An ovirt-hosted-engine-cleanup was executed after a failed deployment and then the deployment is always failing with the error below while installing the HostedEngineLocal VM.

====
[ ERROR ] fatal: [localhost]: FAILED! => {"changed": true, "cmd": ["virt-install", "-n", "HostedEngineLocal", "--os-variant", "rhel8.0", "--virt-type", "kvm", "--memory", "2786", "--vcpus", "4", "--network", "network=default,mac=56:6f:88:58:00:00,model=virtio", "--disk", .....
 "msg": "non-zero return code", "rc": 1, "start": "2020-10-02 12:07:26.297519", "stderr": "ERROR    internal error: process exited while connecting to monitor: 2020-10-02T12:07:39.063524Z qemu-kvm: -object tls-creds-x509,id=vnc-tls-creds0,dir=/etc/pki/vdsm/libvirt-vnc,endpoint=server,verify-peer=no: Unable to access credentials /etc/pki/vdsm/libvirt-vnc/ca-cert.pem: No such file or directory\nDomain installation does not appear to have been successful......... --connect qemu:///system start HostedEngineLocal", "otherwise, please restart your installation."], "stdout": "\nStarting install...", "stdout_lines": ["", "Starting install..."]}
====

The issue is because the cleanup script is not removing the below entries from the file "/etc/libvirt/qemu.conf".

===
tail -4 /etc/libvirt/qemu.conf
## beginning of configuration section for VNC encryption
vnc_tls=1
vnc_tls_x509_cert_dir="/etc/pki/vdsm/libvirt-vnc"
## end of configuration section for VNC encryption
===

The above entries are added if the cluster has "VNC encryption" enabled. The default cluster don't have "VNC encryption" enabled by default. However any new cluster which is created will be having "vnc encryption" by default. So the issue is only reproducible if we provide custom DC and cluster names.

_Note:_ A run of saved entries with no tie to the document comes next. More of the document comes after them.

Co3In4Ga3 intermetallic (Im-3m) by r2SCAN => net magnetization 0.00 μB/atom
calcium zinc cobalt telluride (CaZn2CoTe4) (R-3m) by r2SCAN (remark: the magnetic order is undecided) => net magnetization 0.00 μB/atom
Pt4CuSb3 (Pbam) by r2SCAN+rVV10 => net magnetization 0.00 μB/atom
Zn2Sr2SiN4 (Pc) by r2SCAN => net magnetization 0.00 μB/atom
iridium zinc carbide (IrZn4C3) (Pc) by r2SCAN => net magnetization 0.00 μB/atom
rubidium neodymium tantalum oxide (RbNdTa2O6) (P-62c) by r2SCAN (remark: 4f moments left out) => net magnetization 0.00 μB/atom
PaFe2Al (Fm-3m) by r2SCAN => net magnetization 0.99 μB/atom
KBaAuTe (P4/nmm) by r2SCAN => net magnetization 0.00 μB/atom
tungsten rhenium osmium carbide (WRe4OsC3) (P-6m2) by r2SCAN => net magnetization 0.00 μB/atom
lithium lanthanum selenide (LiLaSe2) (R-3m) by HSEsol => net magnetization 0.00 μB/atom
Ti2SiO6 (P1) by r2SCAN => net magnetization 0.00 μB/atom
GeTaN3 (P21/m) by r2SCAN => net magnetization 0.00 μB/atom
Calculated properties

Boltzmann equation in r²SCAN run on HfSi2O6 (P4_2/mnm), temperature: 300, grain: 20 finished: directionally averaged lattice thermal conductivity κL at room temperature from the r2SCAN phonon BTE = 8.22 W/mK, minimum principal component of κph(300 K) from the BTE at the r²SCAN level = 7.98 W/mK, max-to-min anisotropy ratio of the phonon thermal conductivity at room temperature from r²SCAN BTE calculations = 1.09, mean relative phonon linewidth at room temperature (BTE, r2SCAN) = 2.41 %, fraction of the phonon thermal conductivity carried by interband tunneling at room temperature (r2SCAN BTE) = 10.04 %, r²SCAN κl,avg at room temperature and grain size d = 20 nm = 4.56 W/mK
Boltzmann equation in r²SCAN+rVV10 run on Zn4Se3S (I-42m), temperature: 300 finished: directionally averaged lattice thermal conductivity κL at room temperature from the r2SCAN phonon BTE = 17.51 W/mK, minimum principal component of κph(300 K) from the BTE at the r²SCAN level = 17.10 W/mK, max-to-min anisotropy ratio of the phonon thermal conductivity at room temperature from r²SCAN BTE calculations = 1.07, mean relative phonon linewidth at room temperature (BTE, r2SCAN) = 1.24 %, fraction of the phonon thermal conductivity carried by interband tunneling at room temperature (r2SCAN BTE) = 1.14 %
Boltzmann equation in r²SCAN+rVV10 run on Zn2TeS (I-42d), temperature: 300 finished: directionally averaged lattice thermal conductivity κL at room temperature from the r2SCAN phonon BTE = 13.89 W/mK, minimum principal component of κph(300 K) from the BTE at the r²SCAN level = 13.87 W/mK, max-to-min anisotropy ratio of the phonon thermal conductivity at room temperature from r²SCAN BTE calculations = 1.00, mean relative phonon linewidth at room temperature (BTE, r2SCAN) = 1.30 %, fraction of the phonon thermal conductivity carried by interband tunneling at room temperature (r2SCAN BTE) = 1.00 %
Boltzmann equation in r²SCAN run on Cu2InAlSe2S2 (P1) finished: directionally averaged lattice thermal conductivity κL at room temperature from the r2SCAN phonon BTE = 4.98 W/mK, minimum principal component of κph(300 K) from the BTE at the r²SCAN level = 4.76 W/mK, max-to-min anisotropy ratio of the phonon thermal conductivity at room temperature from r²SCAN BTE calculations = 1.09, mean relative phonon linewidth at room temperature (BTE, r2SCAN) = 2.81 %, fraction of the phonon thermal conductivity carried by interband tunneling at room temperature (r2SCAN BTE) = 1.72 %

First-principles data

crystal  space group  functional  saturation magnetisation μ_0M_s [T]
Cr1 F7 Li4  No. 216  r2SCAN+U  0.25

The initial cleanup play is configured to cleanup data between beginning and end of "configuration section by vdsm-4.40.0".

===
  - name: Drop vdsm config statements
    command: >-
      sed -i
      '/## beginning of configuration section by
      vdsm-4.[0-9]\+.[0-9]\+/,/## end of configuration section by vdsm-4.[0-9]\+.[0-9]\+/d' {{ item }}
    environment: "{{ he_cmd_lang }}"
    args:
      warn: false
    with_items:
      - /etc/libvirt/libvirtd.conf
      - /etc/libvirt/qemu.conf
      - /etc/libvirt/qemu-sanlock.conf
      - /etc/sysconfig/libvirtd
===

However, the VNC encryption configuration which is added in qemu.conf is after "end of configuration section by vdsm".

===
grep -A 17 "beginning of configuration section by vdsm" /etc/libvirt/qemu.conf
## beginning of configuration section by vdsm-4.40.0
dynamic_ownership=1
group="qemu"
lock_manager="sanlock"
max_core="unlimited"
migrate_tls_x509_cert_dir="/etc/pki/vdsm/libvirt-migrate"
remote_display_port_max=6923
remote_display_port_min=5900
save_image_format="gzip"
spice_tls=1
spice_tls_x509_cert_dir="/etc/pki/vdsm/libvirt-spice"
user="qemu"
## end of configuration section by vdsm-4.40.0
## beginning of configuration section for VNC encryption
vnc_tls=1
vnc_tls_x509_cert_dir="/etc/pki/vdsm/libvirt-vnc"
## end of configuration section for VNC encryption
===

The user has to manually comment those lines for the deployment to proceed.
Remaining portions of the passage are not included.